In 1531 Henry VIII declared himself sole head of the Church in England, and his authority was recognised by the English bishops. This created a strange hybrid-church which accepted all the Roman Catholic teachings except the primacy of the Pope. Anglicanism was not Protestant - because it accepted all the Roman Catholic teachings. It was also not Catholic - because it denied the authority of the Pope.

This confusing system continued until the death of Henry in 1547. Henry was succeeded by his ten-year-old son Edward VI. Edward VI was in constant ill-health, and was persuaded by his guardians to move Anglicanism much closer to real Protestantism by revising the Book of Common Prayer. (Real Protestantism had started in Bohemia with the teachings of Jan Hus in the 1420's, and had become an important European religion after Martin Luther promulgated his 95 theses in 1517). Edward VI tried to move the church of England closer to Luther's protestantism, and even attempted (illegally) to disinherit his two sisters' claims to the royal succession in favour of the protestant Lady Jane Grey.

Edward VI died in 1553 at the age of fifteen, and Lady Jane Grey was offered the throne of England. But Edward's German protestantism had never been very popular, and Queen Mary - Henry VIII's eldest daughter, and Edward's older sister - had no trouble reclaiming the throne for the Tudor line.

Both Henry VIII and Edward VI had instituted religious purges against the Roman Catholics. Queen Mary (Bloody Mary) replied with purges against the more protestant of the Anglican clergy. Religion was suddenly a good way to get yourself killed in England.

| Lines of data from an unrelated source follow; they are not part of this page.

Compound & Symmetry & Method & Remark & Result \\
\hline
praseodymium gallium telluride (Pr$_{2}$Ga$_{4}$Te$_{9}$) & Cmme & ML-r2SCAN & - & hole effective mass 0.58 m₀ \\
intermetallic LaNbAl$_{4}$ & P6/mmm & ML-r2SCAN & - & estimated band-gap energy 0.00 eV \\
CuSn4Au3S8 & R-3m & ML-r2SCAN & - & bulk modulus B 63 GPa \\
Mn2CoCuO6F2 & P1 & ML-r²SCAN+U & - & ΔH$_{f}$ -1.63 eV/atom \\
Al$_{0.75}$Ga$_{0.25}$As/GaAs heterostructure, pseudomorphic on GaSb(001) & - & ML-HSE06 + SOC & this method failed a lab check & conduction band offset (GaAs relative to Al$_{0.75}$Ga$_{0.25}$As) -0.54 eV \\
amorphous P$_{0.73}$La$_{0.27}$O$_{1.59}$N$_{0.42}$ & - & ML-r²SCAN+rVV10 & a learned potential made the glass & tensile modulus 71 GPa \\
LaH$_{2}$ in contact with Si(100), with Te segregation & - & ML-r2SCAN & - & specific interface energy γ$_{i}$ -0.15 J m⁻² \\
C$_{14}$H$_{8}$Br$_{2}$N$_{2}$O$_{2}$Re & P-1 & ML-r²SCAN+rVV10 & - & hole effective mass 13.9 m₀ \\
B$_{2}$CaO$_{6}$Pb & R-3 & ML-r2SCAN & - & hole effective mass 2.96 m₀ \\
magnesium zinc oxide (Mg$_{3}$ZnO$_{4}$) & Pmmm & ML-LDA & - & bulk modulus B 179 GPa \\
cobalt palladium oxide (CoPdO$_{4}$) & P2$_{1}$/c & ML-r²SCAN+U & - & ΔH$_{f}$ -0.71 eV/atom \\
Zn(0001)/HfGeO$_{4}$(001) (scheelite type) & - & ML-r²SCAN+rVV10 with HSE06 band edges & - & Φ$_{Bn}$ 1.32 eV \\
Values estimated by a neural network for possibly hypothetical materials (not calculations)

[ML-r2SCAN] BaSrSi5N8 (space group C2, No. 5): CB1–CB2 separation = 0.4 eV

A fitted model's guesses for materials that may not exist (not simulated directly)

Calculations on Na2SrAl4Hf4O16 [No. 45] with ML-DFT (r2SCAN) yield a me* of 0.84 mₑ.
With ML-r2SCAN+rVV10, we obtain for α-W(111) on an orthorhombic AlGaN2(100) [wurtzite (11-20)] substrate (remark: this method failed a lab check) an ideal work of separation (W_sep) of 2.99 J/m2.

Output of a DFT surrogate for materials that may not exist (not calculations):

When CaBiCuSe3 in P21/m is calculated with ML-r²SCAN+rVV10, the electron effective mass is 0.38 m_e.

When MnGa2B (001) in Pmmn is calculated with ML-r²SCAN, the work function is 4.39 eV.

Mary herself died relatively young (42) and without children. She was succeeded by her half-sister, Henry VII's daughter by Anne Boleyn - Queen Elizabeth I.

Elizabeth I was broadly protestant in outlook, but had no interest in religious persecution. She announced that she had 'no window to look into men's souls' and began a gradual process of protestantisation of the Anglican church, but without the religious persecutions which were common all over Europe at the time.

Englishmen in Shakespeare's time were technically protestant, but with a great deal of tolerance of Catholic ideas. Many old Catholic families were allowed to continue to practise their religion (there is some evidence that the Ardens - Shakespeare's mother's family - were such recusant Catholics).

People still had superstitions (as they do today). There was considerable belief in Horoscopes, Herbology, Elves, Fairies, and Scrying (similar to Psychic reading today). But England in Shakespeare's time was a protestant country which was broadly tolerant of Catholics.

Compared to almost all other European countries Elizabeth I's England was extraordinarily tolerant - this is one of several reasons why it was a golden age for British Culture.